Been watching this dead Red Oak for a few years now just waiting for the right time. Well today was it so down it came still has the bark on it but to close to the pool house to let it go any longer.
That looks like it's been dropping branches for a year or two. I have a couple of leaners I need to get to here as well. I have that same squirrel excluder on a similar 3 arm bird feeder pole. They try. Mostly the young ones. We have mostly eastern white pine, a scrub pine that looks like red pine but isn't, hemlock, holly and atlantic white cedar here for evergreens . I think the "scrub" pines are the same pitch pines that predominate in the poor sandy soils of the pine barrens along the eastern seaboard.
Very nice indeed gboutdoors , we wish it could all be nice Oak like that, lucky you, and good for you!
Yes we have hemlock.

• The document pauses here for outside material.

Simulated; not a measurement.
{"material": "amorphous Al₆₃P₃₀Si₇ oxide", "family": "silicate glasses and oxynitrides", "design": {"base": "Al", "second": "P", "second_percent": 30, "third": "Si", "third_percent": 7, "fourth": null, "fourth_percent": 0, "nitrogen": 0}, "nominal_atomic_percent": {"Al": 22.22, "O": 64.73, "P": 10.58, "Si": 2.47}, "method": "One cell of this glass, which learned potentials quenched from the melt and DFT then relaxed. One cell's values scatter about the glass's. Springs kept the hot anions from pairing. So fast a quench leaves more disorder than a real glass has, and the composition may really crystallise or unmix. VASP then calculated the cells in r²SCAN+rVV10 at one k-point, without spin. A cell counts as relaxed if no force is over 0.15 eV/Å. A learned potential proposes how the ions follow a strain or a field, and directions in which it slides are pinned. That can leave one cell's modulus a fifth too high. The moduli are Voigt's averages, an upper bound. Neighbours are counted within 1.32 times the cation's usual distance to its three nearest anions, and their means are over the cations. The mean bond length averages each kind of bond's median. The formation energy is from the elements' crystals and molecules, whose runs had their own cutoff and k-meshes, with no correction. The electrons' responses are plain r²SCAN's. The spectrum is of independent electrons on a finer mesh, with the empty bands raised by HSE06's shift. Tauc's line is fitted where α is 30,000 to 200,000 per cm, and no gap is given where it ends well below the cells' lowest transitions. The index is at 633 nm, from ε∞ in a finite field, with that spectrum's dispersion.", "check_against_measurements": {"summary": "Against measurements on dense films and bulk glasses of oxides and oxynitrides, this method's mean error, and its root-mean-square error in a change, were: density 1% low and 5% (45 cases); Young's modulus 18% low and 21% (29 cases); index 1% high and 3% (34 cases); dielectric constant κ 3% low and 37% (76 cases); Tauc gap 13% low and 23% (31 cases, and 1 with no value). Over amorphous materials of all sorts, they were 1% high and 2% for 50 bond lengths, and 1% high and 13% for 53 coordination numbers. No formation energy or thermal conductivity was compared.", "properties": {"density": {"bar": "met", "least_change_taken_as_resolved": "12%"}, "Young's modulus": {"bar": "missed, with an error in a change of 21% (23% among films), against a bar of 11% and 64% for predicting no change", "least_change_taken_as_resolved": "26%"}, "refractive index": {"bar": "missed, with an error in a change of 4.1% among films, against a bar of 3.5% and 19% for predicting no change", "least_change_taken_as_resolved": "7%"}, "dielectric constant κ": {"bar": "missed, with an error in a change of 37% (45% among films), against a bar of 15% and 90% for predicting no change", "least_change_taken_as_resolved": "45%"}, "Tauc gap": {"bar": "missed, with an error in a change of 23%, against a bar of 9% and 39% for predicting no change", "least_change_taken_as_resolved": "26%"}, "mean bond length": {"bar": "missed, with an error in a change of 2.7% among films, against a bar of 2% and 22% for predicting no change", "least_change_taken_as_resolved": "4%"}, "mean coordination number": {"bar": "missed, with an error in a change of 13% (15% among films), against a bar of 10% and 69% for predicting no change", "least_change_taken_as_resolved": "17%"}}}, "atoms_in_the_cell": {"Al": 21, "O": 63, "P": 11, "Si": 2}, "density_g_per_cm3": 3.001, "youngs_modulus_gpa": 126.706, "mean_coordination": 4.529, "mean_bond_length_angstrom": 1.732, "formation_energy_ev_per_atom": -2.913, "bulk_modulus_gpa": 89.291, "shear_modulus_gpa": 50.141, "failures": [], "structure_from_the_learned_potential": {"cubic_cell_side_angstrom": 10.288, "positions_angstrom": {"Al": [[9.722, 3.468, 9.365], [2.056, 6.918, 7.629], [0.446, 8.906, 0.457], [5.527, 0.338, 1.66], [0.523, 4.053, 6.965], [6.437, 3.956, 5.195], [2.844, 9.862, 3.777], [2.809, 3.168, 8.966], [2.24, 3.418, 1.52], [4.141, 8.018, 6.429], [7.399, 7.591, 6.638], [6.344, 10.16, 7.144], [0.628, 1.276, 5.766], [7.363, 8.507, 3.282], [0.048, 6.917, 5.849], [3.689, 8.579, 9.672], [6.961, 3.146, 2.657], [5.376, 3.905, 0.307], [2.02, 4.06, 4.353], [8.026, 5.691, 1.087], [8.403, 5.436, 8.11]], "O": [[5.66, 4.881, 6.41], [7.204, 2.624, 6.003], [0.421, 8.051, 7.445], [6.208, 2.732, 9.565], [7.097, 0.177, 5.605], [1.045, 0.208, 4.172], [0.017, 8.347, 4.644], [6.945, 0.688, 0.589], [1.118, 3.393, 8.521], [9.736, 9.358, 9.375], [0.98, 3.106, 5.563], [2.646, 8.199, 3.318], [3.137, 7.381, 0.544], [3.348, 4.346, 5.559], [2.188, 1.504, 1.218], [0.64, 7.191, 0.525], [7.559, 4.732, 4.11], [5.837, 8.483, 6.776], [7.186, 1.677, 3.714], [2.238, 5.805, 3.863], [2.213, 7.558, 5.702], [8.375, 8.954, 7.332], [3.58, 3.529, 0.25], [5.271, 5.539, 9.798], [5.488, 3.512, 3.821], [1.97, 5.977, 9.16], [9.179, 3.935, 7.614], [2.343, 1.159, 6.435], [7.208, 7.007, 0.252], [9.447, 5.11, 1.986], [8.793, 6.48, 6.774], [2.863, 1.407, 9.087], [0.82, 3.523, 2.963], [3.699, 9.697, 5.382], [4.165, 10.222, 0.345], [6.875, 6.481, 8.165], [1.964, 9.652, 10.16], [8.651, 2.108, 9.695], [7.488, 7.421, 4.816], [3.101, 3.178, 3.125], [8.737, 2.766, 2.23], [3.806, 6.22, 7.213], [0.439, 9.294, 2.164], [3.958, 3.799, 7.855], [8.021, 6.934, 2.577], [5.398, 2.174, 1.941], [1.042, 5.689, 6.749], [0.366, 3.324, 0.677], [8.721, 9.718, 3.426], [0.054, 0.246, 7.2], [4.723, 0.648, 7.25], [5.354, 8.071, 9.411], [7.097, 0.691, 8.431], [6.717, 4.435, 1.42], [3.952, 0.654, 2.984], [9.818, 5.903, 4.506], [3.141, 8.389, 7.984], [9.246, 1.46, 5.171], [4.354, 7.104, 4.788], [2.046, 5.239, 1.286], [4.341, 1.83, 5.099], [8.772, 5.03, 9.781], [6.044, 9.246, 2.546]], "P": [[2.882, 7.074, 4.353], [2.769, 0.676, 0.109], [10.204, 9.425, 3.602], [7.734, 1.477, 5.112], [9.801, 9.269, 7.838], [4.164, 4.798, 6.73], [3.766, 0.82, 6.101], [6.115, 6.773, 9.529], [7.222, 1.569, 9.662], [9.906, 3.676, 2.019], [1.963, 6.405, 0.347]], "Si": [[8.337, 6.145, 4.004], [4.445, 2.262, 3.405]]}}, "structure_relaxed_by_dft": {"cubic_cell_side_angstrom": 10.294, "positions_angstrom": {"Al": [[9.725, 3.469, 9.367], [2.051, 6.923, 7.629], [0.446, 8.915, 0.466], [5.526, 0.341, 1.665], [0.525, 4.05, 6.966], [6.452, 3.97, 5.201], [2.836, 9.866, 3.772], [2.811, 3.163, 8.976], [2.243, 3.425, 1.528], [4.145, 8.019, 6.433], [7.41, 7.598, 6.637], [6.346, 10.161, 7.152], [0.629, 1.27, 5.777], [7.363, 8.515, 3.283], [0.065, 6.929, 5.847], [3.693, 8.582, 9.673], [6.967, 3.146, 2.664], [5.382, 3.905, 0.308], [2.015, 4.061, 4.354], [8.027, 5.694, 1.085], [8.415, 5.444, 8.106]], "O": [[5.65, 4.879, 6.411], [7.22, 2.634, 6.003], [0.424, 8.049, 7.453], [6.209, 2.729, 9.572], [7.102, 0.188, 5.619], [1.044, 0.204, 4.176], [10.29, 8.37, 4.664], [6.944, 0.692, 0.59], [1.119, 3.385, 8.523], [9.752, 9.359, 9.38], [0.974, 3.103, 5.561], [2.638, 8.201, 3.321], [3.145, 7.38, 0.543], [3.338, 4.337, 5.569], [2.193, 1.509, 1.22], [0.65, 7.2, 0.529], [7.575, 4.744, 4.118], [5.844, 8.485, 6.775], [7.203, 1.676, 3.718], [2.252, 5.799, 3.859], [2.184, 7.547, 5.695], [8.386, 8.957, 7.34], [3.586, 3.53, 0.255], [5.287, 5.527, 9.787], [5.501, 3.515, 3.833], [1.975, 5.987, 9.164], [9.19, 3.942, 7.618], [2.35, 1.168, 6.435], [7.204, 7.008, 0.251], [9.449, 5.117, 1.987], [8.802, 6.484, 6.764], [2.873, 1.405, 9.102], [0.819, 3.536, 2.957], [3.689, 9.697, 5.386], [4.167, 10.225, 0.353], [6.89, 6.491, 8.168], [1.97, 9.657, 10.179], [8.647, 2.111, 9.693], [7.5, 7.434, 4.814], [3.103, 3.186, 3.132], [8.741, 2.781, 2.238], [3.796, 6.223, 7.205], [0.433, 9.291, 2.173], [3.948, 3.805, 7.862], [8.026, 6.947, 2.57], [5.403, 2.179, 1.946], [1.038, 5.687, 6.761], [0.361, 3.328, 0.675], [8.721, 9.725, 3.421], [0.06, 0.238, 7.206], [4.726, 0.644, 7.247], [5.348, 8.056, 9.405], [7.094, 0.685, 8.443], [6.72, 4.436, 1.422], [3.95, 0.656, 2.988], [9.844, 5.923, 4.495], [3.144, 8.39, 7.983], [9.252, 1.447, 5.182], [4.339, 7.111, 4.794], [2.042, 5.243, 1.278], [4.348, 1.822, 5.101], [8.772, 5.035, 9.783], [6.041, 9.256, 2.551]], "P": [[2.871, 7.076, 4.352], [2.772, 0.676, 0.116], [10.2, 9.431, 3.606], [7.743, 1.48, 5.119], [9.813, 9.268, 7.844], [4.156, 4.797, 6.733], [3.768, 0.815, 6.101], [6.12, 6.769, 9.527], [7.222, 1.566, 9.668], [9.912, 3.685, 2.015], [1.967, 6.411, 0.346]], "Si": [[8.356, 6.157, 3.998], [4.449, 2.266, 3.412]]}}, "run_times": ["melt and quench on the learned potential PET-MAD-S 1.6 (with VASP's single points, to correct its pressure), 6 runs (97 to 102 atoms): 5,980 to 7,479 s each on 4 vCPUs (AMD EPYC).", "r²SCAN+rVV10 relaxation in VASP, 6 runs (97 to 102 atoms): 192 to 447 s each on 16 vCPUs (AMD EPYC, Intel Xeon).", "r²SCAN response to a field in VASP, 4 runs (99 to 102 atoms): 781 to 2,260 s each on 16 vCPUs (AMD EPYC).", "r²SCAN+rVV10 force constants in VASP, 4 runs (99 to 102 atoms): 499 to 716 s each on 16 vCPUs (AMD EPYC).", "r²SCAN+rVV10 elastic constants in VASP, 6 runs (97 to 102 atoms): 581 to 1,709 s each on 16 vCPUs (AMD EPYC).", "HSE06 levels in VASP, 4 runs (99 to 102 atoms): 84 to 122 s each on 16 vCPUs (AMD EPYC, Intel Xeon).", "r²SCAN optical spectrum in VASP, 4 runs (99 to 102 atoms): 290 to 890 s each on 16 vCPUs (AMD EPYC, Intel Xeon)."]}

I'm burning some that didn't make it thru the drought and gypsy moth caterpillars three years ago. One I cut up for firewood as it was on the edge of where I cut lawn and another the woodpeckers are shredding. I usually mix the hemlock in with the white pine although it does burn a tiny bit better. I also just recently found two tiny what I think are balsam firs. I'm not sure. One I dug up and put in a pot as it was not in a good place and another is in the woods near my mailbox. They are on the list of native trees but I had never seen them growing anywhere near here before. They could be from seeds from a introduced tree planted in a nearby yard as well.
They, balsam fir, are a dominant tree up to my camp, but not common where I live, but you'll come across one here and there.
Working on year four stacks now so the tops may be used for fire pit this year and the pool heater but the rest will be VERY well seasoned by the time I get to it.